Naomi moved to Philadelphia in 2012 after an itinerant life spent in in Manhattan, Los Angeles, London, Tel Aviv, and the South of France, among other places.
She earned a bachelor’s degree in English Literature from the University of Chicago in 1963 and an M.A. in Women’s Psychospiritual Development from Sofia University in Palo Alto in 1999. She wrote for the Lifetime TV series Our Group, and was a lyricist for the award-winning children’s TV show Unicorn Tales and the children’s musical Western The Phantom Kid.
Earlier this decade, she published a series of novels, most recently Eve’s Stepchildren, about intermarriage and adoption. She taught screenwriting at Drexel University and screenwriting and women’s films at the Rochester Institute of Technology from 1996 to 2011.
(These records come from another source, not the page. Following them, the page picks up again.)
DFT results

## Zr3Ni3Sb4 [I-43d, cubic]
r2SCAN results
heat of formation: -0.7 eV atom⁻¹

## CsBaCl3 [Pnma, orthorhombic]
PBE results
crystal density: 3.31 g/cm³
signed distance to the hull of all other phases (positive above): 10 meV/atom
cohesive energy of the solid: 3.75 eV atom⁻¹

## Cs9I4Cl5 [I4/mmm]
PBE results
heat of formation: -1.7 eV atom⁻¹

## CsCuF4 [P-62m, hexagonal]
HSE06 results
maximum local magnetic moment: 1.26 μB
μ_0M_s: 0.00 T
energy of the lowest non-ferromagnetic order relative to the ferromagnetic state: -134 meV per magnetic atom

## Ba2FeSnO6 [P4/mmm, tetragonal]
r2SCAN results
V/N: 13 Å³/atom

## LiLuZrPt [F-43m, cubic]
r2SCAN results
V/N: 19 Å³/atom

## HeCo2F6 [C2, monoclinic]
r²SCAN+U results
magnetization M: 0.0 Bohr magnetons per atom

## Hf2V2C3 [C2/m, monoclinic]
r2SCAN results
V/N: 12 Å³/atom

Computed values

4H-SnSe2
functional: r2SCAN
r2SCAN electron-phonon coupling constant λ at a doping of 0.1 electrons per atom: 0.71
α²F-weighted log-average phonon energy from r2SCAN with 0.1 excess electrons per atom: 12.1 meV
r2SCAN superconducting transition temperature from anisotropic theory with 0.1 added electrons per atom: 4.8 K
r2SCAN superconducting transition temperature at a doping of 0.1 electrons per atom: 4.8 K

Pr2(CN2)3 (C2/m)
functional: r2SCAN
r2SCAN electron-phonon coupling constant λ at a doping of 0.1 electrons per atom: 0.81
α²F-weighted log-average phonon energy from r2SCAN with 0.1 excess electrons per atom: 13.1 meV
r2SCAN superconducting transition temperature from anisotropic theory with 0.1 added electrons per atom: 7.1 K
r2SCAN superconducting transition temperature at a doping of 0.1 electrons per atom: 6.6 K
{"compound": "Pd4H3", "space_group": "Pm-3m", "method": "DFT (r2SCAN)", "net moment [μB per atom]": 0.00}
{"compound": "Ba4As2Te", "space_group": "P-4", "method": "r2SCAN+rVV10", "net moment [μB per atom]": 0.00}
| crystal | symmetry | functional | computed band gap [eV] |
|---|---|---|---|
| Al4Se3SCl4 | #156 | HSE06+D3 | 4.68 |
| Y2PdGa2 | C2/m | r²SCAN+SOC | 0.00 |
First-principles data

Au3Ag (Cmmm, orthorhombic), neutral vacancy on the silver sublattice, supercell of 32 atoms, under gold-rich conditions / DFT-HSE06 (remark: doubtful: it includes the strain energy of another functional's geometry) / formation energy 0.54 eV
CaIn2TiO6 (R3, rhombohedral), neutral titanium on the indium site (site 1 of 2), 40-atom supercell, referenced to the pure elements / DFT-r2SCAN / formation energy -3.39 eV
InGa5N5As (Cm), neutral Cu interstitial, 36-atom cell, from the pure elements / DFT (LDA) (remark: doubtful: it includes the strain energy of another functional's geometry) / formation energy 2.24 eV
WRuCo2 (P4/mmm), neutral Ru vacancy, 32-atom cell, from the pure elements / DFT-r2SCAN / formation energy 2.39 eV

First-principles data

HSE06 run on Cd3AsCl2Br (space group Pm), Te_{Cl} center (2-fold site), 1/8 substitution finished: calculated maximum gap around the Fermi energy = 0.916 eV, calculated HOMO-LUMO gap = 0.711 eV, M_tot per cell = 1 μ_B, largest single-site spin moment (m_max) = 0.640 μ_B
HSE06 run on t-hafnium dioxide, vanadium incorporated on the Hf sublattice, 1/16 substitution finished: calculated maximum gap around the Fermi energy = 2.981 eV, calculated HOMO-LUMO gap = 2.981 eV, M_tot per cell = 1 μ_B, largest single-site spin moment (m_max) = 0.818 μ_B [expt.: undoped HfO2 (P21/c): band gap 5.9 eV]
HSE06 run on Sn4Ge3Si9 (space group Pm) finished: calculated maximum gap around the Fermi energy = 0.675 eV, calculated HOMO-LUMO gap = 0.675 eV
PBEsol run on ordered AlP0.5Sb0.5 (space group I-42d), Ge_{Sb} center, 1/10 substitution finished: calculated maximum gap around the Fermi energy = 1.034 eV, calculated HOMO-LUMO gap = 0.000 eV
rMS-RPBEl run on Ge2O3, S_{O} center in a sheet, 1/18 substitution finished: calculated maximum gap around the Fermi energy = 3.696 eV, calculated HOMO-LUMO gap = 3.696 eV
HSE06 run on ordered PbSnSe0.25Te1.75 (space group Cm) (remark: doubtful: the cell may not be fully relaxed) finished: calculated maximum gap around the Fermi energy = 0.549 eV, calculated HOMO-LUMO gap = 0.549 eV
r²SCAN run on In2MgGeN4 (space group I-42m), Zn_{Mg} center, 1/4 substitution finished: calculated maximum gap around the Fermi energy = 1.110 eV, calculated HOMO-LUMO gap = 1.110 eV
PBEsol run on Cd3BeS4 (space group I-42m), Hg_{Cd} center (site 2 of 2), 1/12 substitution finished: calculated maximum gap around the Fermi energy = 1.494 eV, calculated HOMO-LUMO gap = 1.494 eV
HSE06 run on In7P6As (space group R3m), S_{P} center (site 6 of 6), dopant: S, 5.56% finished: calculated maximum gap around the Fermi energy = 0.710 eV, calculated HOMO-LUMO gap = 0.000 eV
HSE06 run on delafossite silver indium oxide (space group R-3m), Sb_{Ag} center, 1/7 substitution finished: calculated maximum gap around the Fermi energy = 0.810 eV, calculated HOMO-LUMO gap = 0.703 eV, M_tot per cell = 2 μ_B [expt.: undoped AgInO2 (R-3m): band gap 2.0 eV]
r²SCAN run on Tl3AsSe3 (space group R3m), neutral As-on-Se antisite, 28-atom cell finished: calculated maximum gap around the Fermi energy = 0.410 eV, calculated HOMO-LUMO gap = 0.069 eV [expt.: undoped Tl3AsSe3 (R3m): band gap 1.3 eV]
HSE06 run on chalcopyrite copper indium selenide, Te_{In} center, 1/8 substitution finished: calculated maximum gap around the Fermi energy = 0.279 eV, calculated HOMO-LUMO gap = 0.000 eV [expt.: undoped CuInSe2 (I-42d): band gap 1.0 eV]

Computed values

At the r2SCAN+rVV10 level, the rutile polymorph of TiO2 ((111) film strained to 25% of the lattice mismatch with MoO2, space group C2/c, ideal rutile axes with a ≤ b) (remark: not checked against measurements) shows a lattice constant a of 4.619 Å, a lattice constant b of 4.619 Å, a lattice constant c of 2.943 Å, a volume per formula unit of 31.38 Å³ and a largest deviation of a cell angle from 90° of 0.8 degrees.
At the r2SCAN+rVV10 level, polar o-ZrO2 with 6.25% of the cations replaced by Si (biaxially strained (+1%) (111) film, single Zr30Si2O64 SQS, coherent polarization reversal through the tetragonal structure) (remark: the polar phase is strongly distorted) shows a volume per cation site (at the transition state) of 33.72 Å³ and a calculated band gap (at the transition state) of 4.5 eV.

First-principles data

* amorphous InGaZnO₄ with a low mass density of 5.53 g cm⁻³, Zn atom (bonded to 4 O at 1.92 to 1.98 Å), defect-free, quenched sample 4: HSE06 on r²SCAN geometries (remark: such values missed their lab check; a learned potential made the glass) ⁶⁷Zn quadrupole coupling C_Q (eQV_zz/h) 16.9 MHz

{"compound": "Ca3B2N4", "space_group": "Immm, #71", "method": "DFT (r2SCAN)", "electron effective mass [m_e]": 0.85}
{"compound": "Rb3PO3S", "space_group": "R3c, #161", "method": "DFT (r2SCAN)", "electron effective mass [m_e]": 0.44}
{"compound": "CdLiNa2Br5", "space_group": "Cmc21, #36", "method": "r2SCAN+rVV10", "electron effective mass [m_e]": 0.35}
{"compound": "(C4H8O2S2)(C4H6O4)", "space_group": "P-1, #2", "method": "r2SCAN+rVV10", "electron effective mass [m_e]": 2.80}
{"compound": "cinnabar mercury telluride", "lab value": "HgTe (phase not stated): electron mass 0.031 m_e (4.4 K, Γ8 band, interband magnetoabsorption)", "method": "r2SCAN+rVV10", "electron effective mass [m_e]": 0.32}
{"compound": "MnGeN2", "space_group": "Pna21", "method": "DFT (r2SCAN)", "electron effective mass [m_e]": 0.32}
{"compound": "Rb2BrCl", "space_group": "R-3m, #166", "method": "r2SCAN+rVV10", "electron effective mass [m_e]": 0.41}
{"compound": "K6CoF8", "space_group": "R-3m", "method": "r2SCAN+U", "electron effective mass [m_e]": 0.96}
[DFT-HSE06] In2Ga4PAs5 in Cm, Pb_{In} center (next to 2 As and 2 P), sublattice concentration 1/6 (remark: doubtful: it includes the strain energy of another functional's geometry): energy of substitution = 1.78 eV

DFT results

formula	symmetry	system	method	result
NbWTi2O8	Pmmm	In substituting for Ti (site 1 of 2), 1 in 6	r2SCAN	density of states within about 0.4 eV of the Fermi level 0.480 states/eV per atom
Si4GeSn3	P3m1	In substituting for Sn (site 1 of 3), 16.7% In	r2SCAN	density of states within about 0.4 eV of the Fermi level 0.144 states/eV per atom
ZrMo2VS8	Pmm2	-	rVV10	density of states within about 0.4 eV of the Fermi level 0.579 states/eV per atom
hexagonal SnIn₄AlMn₆Zr	P6̄m2, no. 187	-	PBEsol	density of states within about 0.4 eV of the Fermi level 1.007 states/eV per atom; spin polarisation near the Fermi level -5.59 %; largest spin moment on one atom 2.294 μB; energy of mixing from ZrMn6AlSn5 and ZrMn6AlIn5 in the P-6m2 structure 17.24 meV/atom
LaAu2Ge2	P4/nmm	neutral La-on-Au antisite (5-fold site), 30-atom cell	SG4	density of states within about 0.4 eV of the Fermi level 0.388 states/eV per atom
orthorhombic Al₆Mn	-	antimony dopant on an aluminum site (Sb_Al) (site 1 of 3), 1 out of 24	HSE06	density of states within about 0.4 eV of the Fermi level 0.198 states/eV per atom
Pt9InSn2	P4/mmm	-	WC	density of states within about 0.4 eV of the Fermi level 0.456 states/eV per atom
tetragonal Rh₃Mn₂Mg	P4/mmm, no. 123	neutral rhodium-on-manganese antisite (Rh_Mn), 24-atom supercell	optB88-vdW	density of states within about 0.4 eV of the Fermi level 0.941 states/eV per atom; spin polarisation near the Fermi level 42.66 %; largest spin moment on one atom 3.369 μB
triclinic Nb₂Y₂C₃	P1̄, no. 2	neutral niobium self-interstitial (Nbᵢ), 35-atom supercell	HSE06	density of states within about 0.4 eV of the Fermi level 0.344 states/eV per atom
trigonal Ti₅NbC₆	P3̄m1, no. 164	-	vdW-DF	density of states within about 0.4 eV of the Fermi level 0.221 states/eV per atom
EuIrAl4Si2	P4/mmm	Zr substituting for Eu, 1 in 4	HISS	density of states within about 0.4 eV of the Fermi level 0.191 states/eV per atom; spin polarisation near the Fermi level 2.99 %; net spin moment of the cell 20.87 μB; largest spin moment on one atom 6.963 μB
AgIn3Sn2S8	R3m	P substituting for Sn (6-fold site), 1 in 4	r2SCAN	density of states within about 0.4 eV of the Fermi level 0.095 states/eV per atom
triclinic Pd₃As	P1, no. 1	phosphorus dopant on an arsenic site (P_As), 1 out of 8	LDA	density of states within about 0.4 eV of the Fermi level 0.446 states/eV per atom
hexagonal Ti₅Ge₃	P6₃/mcm, no. 193	-	TASK	density of states within about 0.4 eV of the Fermi level 0.604 states/eV per atom
hexagonal Sn₃Ti₅	P6₃/mcm, no. 193	lead dopant on a tin site (Pb_Sn), 1 out of 12	PBEsol	density of states within about 0.4 eV of the Fermi level 0.933 states/eV per atom
hexagonal Al₃Au₇	P6₃mc, no. 186	cadmium dopant on an aluminum site (Cd_Al), 1 out of 12	r2SCAN	density of states within about 0.4 eV of the Fermi level 0.267 states/eV per atom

Naomi began writing for Phindie in 2014 and displayed her consistently intelligent and subtle insights in a series of theater reviews, often addressing plays from a personal feminist viewpoint. Her final article, a review of Lucas Hnath’s A Doll’s House Part 2, appeared in November 2018 and wondered how a female writer might’ve brought a different perspective to an Ibsen sequel. “My Nora would probably have walked out the door and quietly moved on,” she wrote. She will be missed.